Using those recipes as a guide, "We basically started making bubbles and popping them, and recorded the speed and dynamics of that process," said Burton. "Focusing on a fluid at its most violent moments can tell you a lot about its underlying physics."

The ultimate goal was to determine the perfect proportions for a bubble mixture to produce gigantic bubbles: something with a bit of stretch, but not too much, where the fluid flows a little, but not too much—in other words, the Goldilocks of bubble mixtures.

As Lissie Connors writes at Physics Buzz:

For their experiment, the researchers created various mixes of water, soap, and long-chain polymers to make their bubbles. Unfortunately, blowing a 100 m3 bubble is a poor use of lab space and quite difficult to measure accurately, so the soap films were created using a cotton string, and the thickness was measured using infrared light. In addition to measuring the thickness, they also tracked the lifetime of each film.
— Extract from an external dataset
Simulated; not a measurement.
{"formula": "MoO3", "space_group": "P2_1/c", "property": "surface energy and band edges", "of": {"face": "(1 0 -1)", "termination": "half a plane of O, with O at 1.51 Å and Mo at 1.79 Å beneath it as cut"}, "method": {"name": "r²SCAN on a slab", "program": "dft"}, "notes": ["The cut leaves half of one plane on each side, and a face that ends in a whole plane can have very different values.", "The cut breaks 6.7 Mo–O (1.91 Å) bonds per nm², for the two new faces together.", "The slab is bare and stoichiometric. A learned potential (PET-OMat) chose its cut and starting positions, from which r²SCAN relaxed it.", "The remaining notes are on the crystal's structure and ground state.", "The gap in r²SCAN is typically 20 to 30% too narrow, by our tests."], "caution": "Some of these results are doubtful; see the notes after them.", "values": {"surface_energy_J_per_m2": null, "ionisation_energy_eV": null, "electron_affinity_eV": null}, "structure": {"cell": {"a": 7.192, "b": 7.62, "c": 10.526, "beta": 131.97}, "sites": [["Mo", "4e", 0.0389, 0.0436, 0.2871], ["Mo", "4e", 0.4589, 0.5349, 0.7083], ["O", "4e", 0.0221, 0.239, 0.7294], ["O", "4e", 0.2073, 0.0139, 0.9976], ["O", "4e", 0.2136, 0.0538, 0.5039], ["O", "4e", 0.284, 0.5351, 0.2835], ["O", "4e", 0.2864, 0.5357, 0.7883], ["O", "4e", 0.4894, 0.739, 0.2071]], "relaxed_in": "r²SCAN", "starting_structure": "a calculated one from the Materials Project", "slab": {"atoms": 64, "thickness_A": 14.4, "surface_cell": {"a": 7.62, "b": 7.83, "gamma": 90.0}}}, "ground_state": {"method": "r²SCAN", "program": "dft", "energy_above_hull_meV_per_atom": 0, "magnetic_order": "none"}, "notes_on_the_results": {"notes": ["More than 3.5 Å below the face, neighbouring atoms move 0.5 Å against each other as the slab relaxes, so it may no longer be a piece of this crystal. So its figures are unreliable, and none is given as a value."], "on_the_method": {"known_error": "None applies, since it gives no value."}}, "run_times": {"this_property": ["The learned potential PET-OMat, first guess at the structure, which DFT may not use (32 atoms): 10 s on 4 vCPUs (Intel Xeon).", "The learned potential PET-OMat, screening and relaxations of candidate slabs, 3 runs (at most 128 atoms): from 3.7 min (1 face) to 18 min (12 faces) on 16 vCPUs, summing to 25 min.", "r²SCAN relaxation in a fixed cell, 5 runs (9 k-points, cell with vacuum): from 32 s (64 atoms, 7 steps) to 79 s (96 atoms, 6 steps) on 16 vCPUs (AMD EPYC), summing to 4.3 min.", "r²SCAN single point, 7 runs (cell with vacuum): from 13 s (64 atoms, 4 k-points) to 54 s (96 atoms, 9 k-points) on 16 vCPUs, summing to 3.3 min.", "r²SCAN single point, 3 runs (32 atoms, 36 k-points): 18 to 20 s each on 4 vCPUs (AMD EPYC), summing to 57 s.", "r²SCAN single point with band energies, 2 runs (96 atoms, 9 k-points, bands at 20 k-points, cell with vacuum): 61 s to 1.9 min each on 16 vCPUs (AMD EPYC).", "r²SCAN single point with band energies, 2 runs (32 atoms, bands at 1 k-point): 14 s (3×3×3 k-mesh) and 16 s (24 k-points) on 4 vCPUs (AMD EPYC).", "HSE06 single point (32 atoms, 24 k-points): 35 s on 16 vCPUs (AMD EPYC).", "HSE06 single point, 2 runs (64 atoms, 4 k-points, cell with vacuum): 17 to 54 min each on 16 vCPUs (AMD EPYC).", "Together these used 29 vCPU-hours.", "These runs were for 3 cuts of its faces together."]}}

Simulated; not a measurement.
{"formula": "Cs3Sb2(NO3)3F6", "space_group": "C2/c", "property": "surface energy and band edges", "of": {"face": "(2 0 -1)", "terminations": ["O, with F at 0.20 Å, OF at 0.60 Å, NF (out of NOF) at 0.89 Å and CsO at 1.53 Å beneath it as cut", "O (out of NOF), with NO at 1.01 Å beneath it as cut"]}, "method": {"name": "r²SCAN on a slab", "program": "dft"}, "notes": ["The cut isn't flat, but goes round some atoms.", "The slab's two sides differ, so its energy and stress are their means, and any pair of numbers is in the order of the terminations.", "The slab is bare and stoichiometric. A learned potential (PET-OMat) chose its cut.", "The values leave out spin–orbit coupling.", "The remaining notes are on the crystal's structure and ground state.", "The gap in r²SCAN is typically 20 to 30% too narrow, by our tests."], "caution": "Some of these results are doubtful; see the notes after them.", "structure": {"cell": {"a": 22.103, "b": 7.617, "c": 9.897, "beta": 90.56}, "sites": [["Cs", "4a", 0, 0, 0], ["Cs", "8f", 0.1868, 0.1312, 0.3442], ["Sb", "8f", 0.1145, 0.3529, 0.7201], ["N", "4e", 0, 0.3868, 0.25], ["N", "8f", 0.1872, 0.3676, 0.9941], ["O", "4e", 0, 0.5556, 0.25], ["O", "8f", 0.0439, 0.3082, 0.2016], ["O", "8f", 0.1525, 0.2444, 0.9575], ["O", "8f", 0.1928, 0.4031, 0.1173], ["O", "8f", 0.2149, 0.4545, 0.9079], ["F", "8f", 0.073, 0.1281, 0.7496], ["F", "8f", 0.0892, 0.3351, 0.5296], ["F", "8f", 0.1833, 0.2078, 0.6625]], "relaxed_in": "r²SCAN", "starting_structure": "a measured one from the Crystallography Open Database", "slab": {"atoms": 138, "thickness_A": 22.2, "surface_cell": {"a": 7.62, "b": 15.25, "gamma": 75.5}}}, "values": {"mean_surface_energy_J_per_m2": null, "ionisation_energy_eV": null, "electron_affinity_eV": null}, "ground_state": {"method": "r²SCAN", "program": "dft", "energy_above_hull_meV_per_atom": 87, "magnetic_order": "none"}, "notes_on_the_results": {"notes": ["As cut, the slab has an electric field inside, from a polar cut or from charge that passes between its sides, and it wasn't relaxed. Another termination of this face needn't have one. Such a field tilts a slab's levels, and makes its energy depend on its thickness. So its figures are unreliable, and none is given as a value.", "The cut breaks 7.1 Cs–F (3.12 to 3.24 Å) and 7.1 Cs–O (3.06 to 3.88 Å) bonds per nm², besides 2.7 Cs–O (3.90 to 3.99 Å) and 2.7 Sb–O (2.64 to 2.74 Å) contacts, for the two new faces together."], "on_the_method": {"known_error": "None applies, since it gives no value."}}, "run_times": {"this_property": ["The learned potential PET-OMat, first guess at the structure, which DFT may not use (46 atoms): 14 s on 4 vCPUs (AMD EPYC).", "The learned potential PET-OMat, screening and relaxations of candidate slabs, 7 runs: from 16 s (at most 128 atoms) to 16 min (at most 200 atoms, 8 faces) on 16 vCPUs, summing to 46 min.", "r²SCAN relaxation in a fixed cell, 2 runs (6 k-points, cell with vacuum): 63 s (46 atoms, 8 steps) and 2.2 min (92 atoms, 6 steps) on 16 vCPUs (Intel Xeon).", "r²SCAN single point, 19 runs: from 11 s (46 atoms, 24 k-points) to 25 min (138 atoms, 40 k-points, cell with vacuum) on 16 vCPUs, summing to 94 min.", "r²SCAN single point (46 atoms, 4 k-points, cell with vacuum): 26 s on 4 vCPUs (AMD EPYC).", "r²SCAN single point with band energies, 2 runs: 13 s (46 atoms, 15 k-points, bands at 1 k-point) and 70 s (92 atoms, 9 k-points, bands at 14 k-points, cell with vacuum) on 16 vCPUs (Intel Xeon).", "r²SCAN single point with band energies (46 atoms, 6 k-points, bands at 1 k-point): 13 s on 4 vCPUs (AMD EPYC).", "HSE06 single point with band energies (46 atoms, 6 k-points, bands at 2 k-points): 27 s on 32 vCPUs (AMD EPYC).", "HSE06 single point (46 atoms, 4 k-points, cell with vacuum): 1.8 min on 16 vCPUs (Intel Xeon).", "Together these used 39 vCPU-hours.", "These runs were for 6 cuts of its faces together."]}}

Burton and his team concluded that it was the polymeric strands that were the key to producing giant bubbles, confirming the collective online wisdom. "The polymer strands become entangled, something like a hairball, forming longer strands that don't want to break apart," said Burton. "In the right combination, a polymer allows a soap film to reach a 'sweet spot' that's viscous but also stretchy—just not so stretchy that it rips apart."

The team also found that varying the length of the polymer strands resulted in a sturdier soap film. "Polymers of different sizes become even more entangled than single-sized polymers, strengthening the elasticity of the film," said Burton. "That's a fundamental physics discovery."

You can find Burton's giant bubble recipe below. But be forewarned: There are some factors that can't be controlled in a real-world setting (as opposed to Burton's laboratory environment), like humidity levels.

DOI: Physical Review Fluids, 2020. 10.1103/PhysRevFluids.5.013304 (About DOIs).


A Perfect Recipe

Ingredients

1 liter of water (about 2 pints)

50 milliliters of Dawn Professional Detergent (a little over 3 TBSP)

2–3 grams of guar powder, a food thickener (about 1/2 heaping TSP)

50 milliliters of rubbing alcohol (a little more than 3 TBSP)

2 grams of baking powder (about 1/2 TSP)

Directions

Mix the guar powder with the alcohol and stir until there are no clumps.

Combine the alcohol/guar slurry with the water and mix gently for 10 minutes. Let it sit for a bit so the guar hydrates. Then mix again. The water should thicken slightly, like thin soup or unset gelatin.

Add the baking powder and stir.

Add the Dawn Professional Detergent and stir gently, to avoid causing the mixture to foam.

Dip a giant bubble wand with a fibrous string into the mixture until it is fully immersed and slowly pull the string out. Wave the wand slowly or blow on it to create giant soap bubbles.